I will use this list to look for number of searches and other related information. First thing is to import the necessary libraries and create the connection to Google Trends.

import pandas as pd 
from pytrends.request import TrendReq

pytrends = TrendReq()

Next setup the payload and keep the timeframe for searches to the past 12 months only.

search_list = ["Oracle", "MySQL", "SQL Server", "PostgreSQL", "MongoDB"] #max of 5 values allowed
pytrends.build_payload(search_list, timeframe='today 12-m')

We can now look at the the interest over time method to see the number of searches, based on a ranking where 100 is the most popular.

df_ot = pd.DataFrame(pytrends.interest_over_time()).drop(columns='isPartial')
df_ot

and to see a breakdown of these number on an hourly bases you can use the get_historical_interest method.

pytrends.get_historical_interest(search_list)

Let’s move on to exploring the level of interest/searches by country. The following retrieves this information, ordered by Oracle (in decending order) and then select the top 20 countries. Here we can see the relative number of searches per country.

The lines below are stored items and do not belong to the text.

Surrogate-model predictions for materials that may not exist

Q: What does ML-r2SCAN with HSE06's shift give for amorphous Si51Hf20Co17Na12 oxide (remark: a learned potential made the glass; this method failed a lab check)?
A: The estimated Tauc gap is 4.9 eV.

Q: What does ML-r2SCAN+rVV10 give for C4H6CuO5 [Pmn21]?
A: The hole mass is 8 m_e.

Task: estimate the ML-r2SCAN+rVV10 result for Pt(001) on Y2O3(110) (bixbyite structure) (remark: this method failed a lab check).
Answer: work of separation 1.8 J/m²

Task: estimate the ML model of a dielectric-dependent hybrid+SOC result for lanthanum scandate/Sr0.5Pb0.5Sn0.5Ti0.5O3, strained to LaAl0.25Sc0.75O3 (001) (remark: this method failed a lab check).
Answer: hole barrier from the first layer into the second -0.7 eV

Note these doe not necessarily related to the countries with the largest number of searches

df_ibr = pytrends.interest_by_region(resolution='COUNTRY') # CITY, COUNTRY or REGION
df_ibr.sort_values('Oracle', ascending=False).head(20)

Visualizing data is always a good thing to do as we can see a patterns and differences in the data in a clearer way. The following takes the above query and creates a stacked bar chart.

import matplotlib
from matplotlib import pyplot as plt

df2 = df_ibr.sort_values('Oracle', ascending=False).head(20)

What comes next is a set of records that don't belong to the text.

Estimates, from a fitted model

Table. ML-estimated elastic stiffness constant C11 [GPa].
AlBP2 = 203
ZrBr3I0.1 = 31.4
Cs3P2Br9 = 22.9
Cs3P5O9 = 34.0
LaFe = 62
P4SnCd7Cl6 = 64
YbNi2Si2N = 258
MgCl0.8F1.2 [R-3m] = 125
GaBS2O = 65
Ta0.1Nb0.9 = 249
Fe0.89Li0.11 = 181
Cd3Al2Ge3O12 = 260
Ga3Ni = 171
MnGaCu2 = 123
Al0.8Co6.32Mo0.044W0.836 = 282
Al1.9Ga1.1Co2 = 259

Machine-learning estimates for known or invented materials (not calculations).

Compound  Space group  System  Functional  Remark  Result
In₀.₁₈₇₅Al₀.₁₂₅Ga₀.₆₈₇₅As₀.₇₅P₀.₂₅/In₀.₅₆₂₅Al₀.₃₇₅Ga₀.₀₆₂₅P heterostructure grown on GaAs₀.₃₇₅P₀.₆₂₅(001)  -  -  ML-HSE06 with spin–orbit coupling  this method failed a lab check  hole barrier from the first layer into the second 0.6 eV
Co3Cu5  Pmmm  -  ML-DFT (r2SCAN)  -  formation energy 0.1 eV/atom
TiN(001) on PbWO4(001) (scheelite structure)  -  -  ML-r²SCAN+rVV10  this method failed a lab check  work of separation 0.9 J/m²
trigonal AlCoN₄ScV  #143  (112̄6) slab  ML-DFT (r2SCAN)  -  work function 3.7 eV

La0.5Y0.5Al0.25Sc0.75O3/KTa0.5Nb0.5O3 heterojunction, coherently strained to (001)-oriented PbSnO3 by an ML model of a dielectric-dependent hybrid + SOC (remark: this method failed a lab check) -> hole barrier from the first layer into the second -0.24 eV
CaBe2AsP (space group P3m1, no. 156) by ML-r²SCAN -> static dielectric constant 13.9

an ML model of the study of a defect (r2SCAN+rVV10, against HSE06's band edges) predicts that Cu on In's site in Ba4In2Te2Se5 [P4/mbm] (remark: further charges may be stable) has a defect formation energy E_f (E_F at midgap, most favorable chemical potentials) of 0.4 eV. ML-r2SCAN with HSE06 band edges gives a missing Se atom in rhombohedral ordered ZrTe0.5SeS0.5 [#148] (under the most favorable growth conditions for the defect) (remark: further charges may be stable) a formation energy with the Fermi level at midgap of 1.4 eV. ML-r2SCAN with HSE06 band edges predicts that Sm on Cu's site in Cu6SnWS8 [F-43m] (in the growth that favours it most) (remark: further charges may be stable) has a formation energy with the Fermi level at midgap of 2.4 eV. ML-r2SCAN with HSE06 band edges gives a missing Se atom in monoclinic Sm3ONSe2 [#12] (under the most favorable growth conditions for the defect) (remark: further charges may be stable) a formation energy with the Fermi level at midgap of 0.5 eV.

df2.reset_index().plot(x='geoName', y=['Oracle', 'MySQL', 'SQL Server', 'PostgreSQL', 'MongoDB'], kind ='bar', stacked=True, title="Searches by Country")

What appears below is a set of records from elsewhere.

Estimates, from a fitted model

Table. ML-estimated shear modulus G [GPa].
Nd$_{0.5}$Ho$_{0.5}$ = 19.7
TiIn$_{2}$ = 45.7
Na0.04Zn2SiH1.96O5 = 26.4
SrNd$_{2}$Fe$_{2}$O$_{7}$ = 74
hexagonal Ce$_{2}$Tl (P6$_{3}$/mmc, No. 194) = 21.0
Si2Ir3Ru2 = 112
TiVN = 131
K$_{2}$CuBi = 8.3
# Values estimated by a neural network for materials that may not exist

[ML-DFT (r2SCAN)] cubic Ce4MgRh in F-43m, (110)-oriented surface: work function φ = 3.02 eV
[ML-r2SCAN+rVV10] orthorhombic MgRhZn in Cmcm: bulk modulus B_0 = 118 GPa
[ML-DFT (r2SCAN)] orthorhombic Na3BeH5 in Amm2 (remark: without LO-TO splitting): highest Γ-point phonon frequency = 1834 cm⁻¹
[ML-r2SCAN with HSE06's shift] Hf0.69Zr0.18Si0.13O2 glass (remark: a learned potential made the glass; this method failed a lab check): predicted Tauc gap = 5.43 eV
[ML-r2SCAN+rVV10] monoclinic MgIn6Bi2 in C2/m: plasma energy = 5.35 eV
[ML-HSE06 with spin–orbit coupling] interface of In0.125Al0.875As0.25Sb0.75 with Al0.6875Ga0.3125As0.1875Sb0.8125 on a (001) InP substrate (remark: this method failed a lab check): conduction band offset of Al0.6875Ga0.3125As0.1875Sb0.8125 with respect to In0.125Al0.875As0.25Sb0.75 = 0.06 eV
[ML-HSE06 with spin–orbit coupling] interface of ZnCdTe (Zn fraction 0.3125) with Cd0.6875Mg0.3125Se0.125Te0.875 on a (001) CdTe substrate (remark: this method failed a lab check): conduction band offset of Cd0.6875Mg0.3125Se0.125Te0.875 with respect to Zn0.3125Cd0.6875Te = 0.06 eV
[ML-hybrid DFT (HSE06)] rhombohedral BiScCr2O6 in R3: ε_inf = 5.53
[ML-hybrid DFT (HSE06)] trigonal NaTlZrBr6 in P-31c: predicted band gap = 3.06 eV
[ML-r2SCAN+rVV10 with HSE06 band edges] ScPd3(100) contact to monoclinic HfO2(111) (remark: this method failed a lab check): n-SBH = 1.56 eV
[ML-r2SCAN+rVV10 with HSE06 band edges] single-layer MoSe2/Ag(100) interface (remark: this method failed a lab check): n-SBH = 0.53 eV
[ML-r2SCAN+rVV10 with HSE06 band edges] single-layer BiOI/TiSe2 interface (remark: this method failed a lab check): n-SBH = 0.63 eV
[ML-r2SCAN with HSE06 band edges] monoclinic Ag2MnSiSe4 in Pc, point defect Ag_Si, in the growth that favours it most (remark: further charges may be stable): defect formation energy at mid-gap = 1.36 eV
[ML-r2SCAN+rVV10] CdO(100) on MgGeP2(100) (remark: this method failed a lab check): work per unit area to separate the interface into two free surfaces = 1.23 J m⁻²
[ML-r2SCAN+rVV10] monoclinic C7H13IO5 in C2: effective mass of a hole (m*_h) = 8.0 mₑ
[ML-r2SCAN+rVV10] Bi2Mn3Te6 in R3m, Bi and Mn on each other's sites, charge: 0: antisite pair formation energy (nearby sites) = 0.33 eV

plt.rcParams["figure.figsize"] = [20, 8]
plt.xlabel("Country")
plt.ylabel("Ranking")

We can delve into the data more, by focusing on one particular country and examine the google searches by city or region. The following looks at the data from USA and gives the rankings for the various states.

pytrends.build_payload(search_list, geo='US')
df_ibr = pytrends.interest_by_region(resolution='COUNTRY', inc_low_vol=True)
df_ibr.sort_values('Oracle', ascending=False).head(20)

df2.reset_index().plot(x='geoName', y=['Oracle', 'MySQL', 'SQL Server', 'PostgreSQL', 'MongoDB'], kind ='bar', stacked=True, title="test")
plt.rcParams["figure.figsize"] = [20, 8]

plt.title("Searches for USA")
plt.xlabel("State")
plt.ylabel("Ranking")

 

We can find the top related queries and and top queries including the names of each database.

search_list = ["Oracle", "MySQL", "SQL Server", "PostgreSQL", "MongoDB"] #max of 5 values allowed
pytrends.build_payload(search_list, timeframe='today 12-m')

rq = pytrends.related_queries()
rq.values()

#display rising terms
rq.get('Oracle').get('rising')

We can see the top related rising queries for Oracle are about tik tok. No real surprise there!

and the top queries for Oracle included:

rq.get('Oracle').get('top')

This was an interesting exercise to do. I didn’t show all the results, but when you explore the other databases in the list and see the results from those, and then compare them across the five databases you get to see some interesting patterns.